479 F.2d 557

Mrs. Gilbert Lee WOOLARD, a widow, et al., Plaintiffs-Appellees, v. MOBIL PIPE LINE COMPANY et al., Defendants-Appellants.

No. 72-2726.

United States Court of Appeals, Fifth Circuit.

June 7, 1973.

Rehearing and Rehearing En Banc Denied July 16, 1973.

*560B. Jeff Crane, Jr., Houston, Tex., William H. Tabb, Ronald L. Neill, Dallas, Tex., for defendants-appellants.

W. W. Watkins, Houston, Tex., William E. Townsley, Beaumont, Tex., John M. O’Quinn, Houston, Tex., for plaintiffs-appellees.

Before TUTTLE, THORNBERRY and DYER, Circuit Judges.

THORNBERRY, Circuit Judge:

On the night of June 20, 1969, Gilbert Lee Woolard, an employee of appellant Mobil Pipe Line Company, was working at that company’s Beaumont, Texas, metering station with two other men: Red Marsh, another Pipe Line Company employee, and Walton Goodwin, an employee of appellant Mobil Oil Corporation, which leased the land on which the metering station was located to Mobil Pipe Line, its wholly-owned subsidiary.1 The men were removing water from a ten-inch liquid petroleum gas (LPG) pipeline running from Corsicana, Texas, through Pipe Line’s Beaumont metering station and into the Mobil Oil refinery immediately adjacent to the metering station. The water was moving down the line under pressure, having been inserted to facilitate repairs on two sections of the line. During the repairs, the water had become separated into two slugs, the first of which arrived at the metering station at approximately 9:15 a. m. on June 20, 1969, and was removed without incident, by diverting it from the ten-inch LPG line into a four-inch and then a two-inch line and thence into an open ditch along the east side of the metering station.

Work item
Please answer these three questions from the court opinion above.
1. On what date were rehearing and rehearing en banc denied?
2. Which company employed Walton Goodwin?
3. At approximately what time did the first slug of water arrive at the metering station?

Collected data
"Ag", "Ag", "Ag", "Ag", "Ag", "Ag", "Ag", "Ag", "Ag", "Ag", "Ag", "Ag", "Ag", "Ag", "Ag", "Ag", "Ag", "Ag", "Ag", "Ag", "Ag", "Ag", "Ag", "Ag", "Ag", "Ag", "Ag", "Ag", "Ag", "Ag", "Mn"], "cell": [[8.707596, -2.902532, 0.0], [2.902532, 8.707596, 0.0], [2.322026, 1.161013, 21.199068]], "positions": [[10.987479, 3.829972, 16.831195], [5.494164, 4.211162, 17.201221], [5.284281, 7.023332, 17.09451], [2.992336, 1.228735, 17.314152], [11.450293, 1.057726, 17.153871], [12.765671, 5.626967, 19.200118], [6.854589, 5.654184, 19.300287], [9.836005, 2.763014, 19.18535], [4.11747, 2.759256, 19.310032], [3.960998, 5.65478, 19.196953], [0.192239, 0.192529, 0.050382], [8.924822, 0.134807, 0.023414], [8.930888, 3.071379, 0.024706], [5.481572, 4.199769, 21.289159], [3.097811, 5.926469, 0.113798], [1.682239, 1.600911, 2.105432], [10.402327, 1.562159, 2.081852], [10.373409, 4.534617, 2.127644], [4.594175, 4.449041, 2.128772], [7.472915, 1.601763, 2.045737], [3.051371, 2.97177, 4.28372], [3.131453, 5.956371, 4.07439], [11.933681, 5.992951, 4.21918], [8.865539, 0.181339, 4.06521], [8.991522, 2.961363, 4.069182], [4.069832, 7.097498, 14.614338], [9.468692, -0.372232, 14.72335], [8.751852, 3.592426, 14.604708], [11.060558, 1.949291, 14.606608], [4.600599, 3.00968, 14.835437], [9.046483, 1.591841, 12.588784], [2.682431, 2.768633, 12.635777], [10.775326, 3.95159, 12.586913], [4.433905, 5.060302, 12.67772], [12.51355, 6.271331, 12.651421], [11.09538, 1.906873, 10.597905], [4.700643, 3.064617, 10.580893], [4.123345, 7.117116, 10.614441], [9.33485, -0.43098, 10.586282], [8.745734, 3.645487, 10.582502], [4.385719, 5.125648, 8.508053], [0.925475, 0.409892, 8.577747], [9.048695, 1.610228, 8.549043], [2.671198, 2.802785, 8.592096], [10.828095, 3.920458, 8.541727], [9.380385, -0.502958, 6.58939], [8.776332, 3.732281, 6.610551], [2.284465, 4.783339, 6.429395], [4.681174, 3.07222, 6.560222], [4.219252, 7.159563, 6.357642], [5.695337, 1.391476, 17.06128], [10.418084, 8.000524, 16.619254], [8.754749, 1.729045, 16.817151], [8.251106, 4.45686, 17.146913], [7.974172, 7.192904, 17.286819], [7.002309, 2.751123, 19.179274], [9.704925, -0.225918, 18.96752], [6.926198, 8.553451, 19.431108], [9.945187, 5.740577, 18.983515], [6.86681, -0.112069, 19.245914], [6.072707, 3.046196, 0.020578], [6.08128, 5.890708, 0.081331], [3.201341, 0.164489, 0.125637], [11.277226, 7.100364, 21.194358], [6.082306, 0.119846, 0.021912], [7.509275, 4.48667, 2.116706], [7.550481, 7.359924, 2.072864], [4.611468, 1.628787, 2.142578], [7.484457, -1.345555, 2.130203], [4.558326, 7.414873, 2.037542], [8.85907, 5.869875, 4.297032], [6.036195, 0.151034, 4.093499], [6.133529, 3.097371, 4.226328], [5.967567, 5.997004, 4.045851], [3.187466, 0.065762, 4.038625], [7.018807, 1.341504, 14.609451], [6.495372, 5.429866, 14.861387], [2.934001, 0.650535, 14.664293], [8.181769, 7.774329, 14.638593], [10.352866, 5.899914, 14.702898], [6.142591, 7.384745, 12.640236], [8.421174, 5.670641, 12.626283], [4.970261, 1.05569, 12.634929], [7.320026, -0.731401, 12.64963], [6.686344, 3.375095, 12.670219], [5.270319, -0.988686, 10.605798], [10.494933, 5.976392, 10.589564], [7.012035, 1.315205, 10.609017], [6.414914, 5.37629, 10.576151], [2.956899, 0.735647, 10.595742], [7.288895, -0.676901, 8.519539], [6.723574, 3.311776, 8.566388], [6.140792, 7.416028, 8.540139], [8.468599, 5.715463, 8.592842], [5.019289, 1.012198, 8.526985], [6.473237, 5.29845, 6.572387], [2.964407, 0.820783, 6.589948], [5.186787, -1.028325, 6.433055], [10.496602, 5.979918, 6.569627], [7.131083, 1.359363, 6.363223], [12.276318, 6.188183, 16.554113]]}}], "run_times": ["r²SCAN equation of state in the DFT code (1 atoms): 14 s on 16 vCPUs (Intel Xeon).", "vibrations with the learned potential PET-OMat (108 atoms): 63 s on 16 vCPUs (Intel Xeon).", "search for sites, and vibrations, with the learned potential PET-OMat, 4 runs (88 to 108 atoms): 123 to 258 s each on 16 vCPUs (AMD EPYC).", "r²SCAN relaxation, 4 runs (88 to 108 atoms): 119 to 204 s each on 16 vCPUs (AMD EPYC, Intel Xeon).", "r²SCAN relaxation, 13 runs (88 to 108 atoms): 408 to 1,554 s each on 60 vCPUs (AMD EPYC).", "search for the boundary's structure with the learned potential PET-OMat, 3 runs (88 to 100 atoms): 48 to 56 s each on 16 vCPUs (Intel Xeon)."]}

Exercise solution
1. July 16, 1973.
2. Mobil Oil Corporation.
3. Approximately 9:15 a. m. on June 20, 1969.